Both groups were officially designated as Foreign Terrorist Organizations which bars any Americans from assisting them as well as freezing any assets in the United States.

President Barack Obama met Nigerian President Goodluck Jonathan in September on the sidelines of the UN General Assembly and urged him “to pursue a comprehensive counterterrorism approach,” Monaco said.

Roughly translated, Boko Haram means “Western education is sin,” and the insurgents have been blamed for a series of bloody attacks on schools, killing dozens of children.

An earlier version of the group — known then in local reports as the “Nigerian Taliban” — was formed in 2004 and is now believed to have a number of different factions, with differing aims.

Local and Western analysts have long argued that improving living conditions in the mainly Muslim north holds the key to curbing the insurgency.

Boko Haram is blamed for indiscriminate attacks in Benisheikh, Nigeria in September 2012 in which some 160 people were killed, and was also said to be behind the suicide bombing of a UN building in Abuja in August 2011.

Ansaru has focused attacks on Nigerian military and Western targets, kidnapping several foreigners. They are believed to have been behind the kidnapping of a French family seized on the border of Cameroon and Nigeria in February and released in April.

Representative Chris Smith, who chaired a hearing Wednesday on Boko Haram, welcomed the designation which US lawmakers have long sought.

“What these murderers have brought to Nigeria and surrounding countries is misery and death with no redeeming outcome,” he said.

---*---

*TASK REQUIREMENTS:* According to the text on Boko Haram and Ansaru, what does the name "Boko Haram" roughly mean in translation?

*DATA EXTRACT:*
---*---

{"agree": 8, "disagree": 0}, "on_each_pair's_order": {"agree": 12, "disagree": 0, "too_close_to_tell": 16}, "mean_difference": 0.161, "mean_absolute_difference_as_percent_of_the_mean_size": 17.5, "mean_absolute_difference_in_changes_between_members_as_percent_of_their_mean_size": 33.5}, "optB88-vdW against r²SCAN+rVV10": {"on_each_member's_sign": {"agree": 8, "disagree": 0}, "on_each_pair's_order": {"agree": 13, "disagree": 0, "too_close_to_tell": 15}, "mean_difference": -0.306, "mean_absolute_difference_as_percent_of_the_mean_size": 33.2, "mean_absolute_difference_in_changes_between_members_as_percent_of_their_mean_size": 31.3}}}, {"quantity": "the energy of the fastest reaction's top on the layer with one molecule missing, from the reactants, in eV", "methods_and_checks": ["Plane-wave PAW DFT on slabs in the DFT code. Learned potentials proposed the structures, r²SCAN+rVV10 converged them, and any other method is a single point on those. Energies have no zero-point terms. Each member has the fastest of its searched reactions, by transition-state theory at 250 °C and 10 Pa, so the sort can change along the series. A product can fall back until its by-product leaves, or until a further step uses it up, which is assumed to take a second. An H atom that splits off an arriving molecule on a metal is assumed not to return. The layer is one packing in a small periodic cell, on an ideal slab, and a missing molecule repeats in every cell. A real layer has a range of gaps, and boundaries and dirt, and can spread aside to make room. A co-reactant can also change it, as by hydrolysing a silane's remaining ligands. So these numbers don't say whether a real film grows. No barrier in a layer has been checked against a measurement. Forty cases on layers were searched again, from another seed and with twice the effort. In r²SCAN+rVV10, 76 bound states moved by 0.06 eV on average (5% of the binding), and three were lower by 0.2 to 0.9 eV. 126 reactions' tops moved by 0.15 eV (13% of their mean distance from the gas's level): 12 were lower by 0.2 to 1.3 eV, and 14 higher by 0.2 to 1.0. So the fastest rate at 250 °C moved over a hundredfold on 17 of 75 faces. Both searches share their potentials and their rules for sites, and can miss the same path. These are calculated steps on ideal slabs, and no forecast of whether or where a film grows, even where the methods agree. A rule that we built on such steps called 22 of 50 published cases of selective deposition rightly (44%), where always saying “no selectivity” gets 25."], "members": [{"member": "AcOH [acetic acid]", "note": "Hf(OtBu)₄ → C₁₆H₃₅HfO₄* + H*, by C–H scission.", "r²SCAN+rVV10": 1.15, "rev-vdW-DF2": 1.53, "optB88-vdW": 1.08}, {"member": "BuPO₃H₂ [butylphosphonic acid]", "note": "[C₄H₉O₃P]H* + Hf(OtBu)₄ → [C₄H₉O₃P]Hf(OtBu)₃* + tBuOH, where the inhibitor's group is in square brackets. Its product has no bond to the surface, and may desorb.", "r²SCAN+rVV10": 2.18, "rev-vdW-DF2": 2.53, "optB88-vdW": 1.76}, {"member": "BuSH [butanethiol]", "note": "Hf(OtBu)₄ → C₁₆H₃₅HfO₄* + H*, by C–H scission.", "r²SCAN+rVV10": 1.84, "rev-vdW-DF2": 1.97, "optB88-vdW": 1.24}, {"member": "EtOH [ethanol]", "note": "[C₂H₅O]* + Hf(OtBu)₄ → OtBu* + [C₂H₅O]Hf(OtBu)₃, where the inhibitor's group is in square brackets. Its top is a constrained structure, and no saddle.", "r²SCAN+rVV10": 0.38, "rev-vdW-DF2": 0.55, "optB88-vdW": -0.1}, {"member": "Hacac [acetylacetone (enol)]", "note": "Hf(OtBu)₄ → Hf(OtBu)₃* + OtBu*. Its product has no bond to the surface, and may desorb.", "r²SCAN+rVV10": -0.23, "rev-vdW-DF2": 0.04, "optB88-vdW": -0.62}, {"member": "aniline", "note": "Hf(OtBu)₄ → C₁₆H₃₅HfO₄* + H*, by C–H scission.", "r²SCAN+rVV10": 2.19, "rev-vdW-DF2": 2.65, "optB88-vdW": 2.16}, {"member": "hexyne [3-hexyne]", "note": "Hf(OtBu)₄ → C₁₆H₃₅HfO₄* + H*, by C–H scission.", "r²SCAN+rVV10": 0.76, "rev-vdW-DF2": 1.06, "optB88-vdW": 0.67}, {"member": "pyridine", "note": "Hf(OtBu)₄ → C₁₆H₃₅HfO₄* + H*, by C–H scission.", "r²SCAN+rVV10": 0.81, "rev-vdW-DF2": 1.15, "optB88-vdW": 0.71}], "agreement": {"margin": 0.1, "all methods": {"on_each_member's_sign": {"agree": 6, "disagree": 0, "too_close_to_tell": 2}, "on_each_pair's_order": {"agree": 26, "disagree": 0, "too_close_to_tell": 2}}, "rev-vdW-DF2 against r²SCAN+rVV10": {"on_each_member's_sign": {"agree": 7, "disagree": 0, "too_close_to_tell": 1}, "on_each_pair's_order": {"agree": 26, "disagree": 0, "too_close_to_tell": 2}, "mean_difference": 0.3, "mean_absolute_difference_as_percent_of_the_mean_size": 25.2, "mean_absolute_difference_in_changes_between_members_as_percent_of_their_mean_size": 12.3}, "optB88-vdW against r²SCAN+rVV10": {"on_each_member's_sign": {"agree": 7, "disagree": 0, "too_close_to_tell": 1}, "on_each_pair's_order": {"agree": 26, "disagree": 0, "too_close_to_tell": 2}, "mean_difference": -0.272, "mean_absolute_difference_as_percent_of_the_mean_size": 22.9, "mean_absolute_difference_in_changes_between_members_as_percent_of_their_mean_size": 24.8}}}]}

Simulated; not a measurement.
{"formula": "K4IrH6", "space_group": "Im-3m", "property": "Mössbauer parameters", "of": {"nucleus": "193Ir"}, "method": {"name": "r²SCAN", "program": "dft", "known_error": "In our tests its isomer shifts missed 7 measured ones by 0.12 mm/s on average, of a range of 2.5, but none was in an alloy."}, "notes": ["The parameters are for atoms at rest. They are calculated with harder PAW data than usual. Velocities are for the γ ray of 73 keV.", "The isomer shift is against Ir metal, from the density at the nucleus by a straight line that is fitted to the measured shifts of 7 sites. So few sites make the known error itself unsure, and five of them are complex ions, which we calculated in salts of our own choice.", "The values leave out spin–orbit coupling."], "structure": {"cell": {"a": 7.884}, "sites": [["K", "8c", 0.25, 0.25, 0.25], ["Ir", "2a", 0, 0, 0], ["H", "12e", 0.2138, 0, 0]], "relaxed_in": "r²SCAN", "starting_structure": "a calculated one from the Alexandria database"}, "values": {"sites": {"Ir": {"isomer_shift_mm_per_s": 0.44, "quadrupole_splitting_mm_per_s": 0}}}, "ground_state": {"method": "r²SCAN", "program": "dft", "energy_above_hull_meV_per_atom": 68, "magnetic_order": "none"}, "notes_on_the_results": {"notes": ["By Löwdin's projections, Ir's d orbitals hold 8.17 electrons. These counts move charge from anions to cations, so they compare only between sites with like neighbours, and to about 0.03 electron.", "The remaining notes are on the crystal's structure and ground state.", "The crystal's relaxation began in space group P4/mnc with 22 atoms in the primitive cell, and ended within 0.03 Å of the higher symmetry of space group Im-3m.", "The ground state's Fermi level lies about 1.1 eV above a gap of about 1.5 eV, with 1 electron between them for every 11 atoms."]}, "run_times": {"this_property": ["r²SCAN single point with electric field gradients, 2 runs (11 atoms, 800 eV cutoff): 36 s (8×8×8 k-mesh) and 52 s (10×10×10 k-mesh) on 4 vCPUs (Intel Xeon).", "r²SCAN single point (11 atoms, 8×8×8 k-mesh): 8 s on 4 vCPUs (Intel Xeon).", "Together these used 6.4 vCPU-minutes."]}}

---*---

*EXERCISE SOLUTION:* "Western education is sin."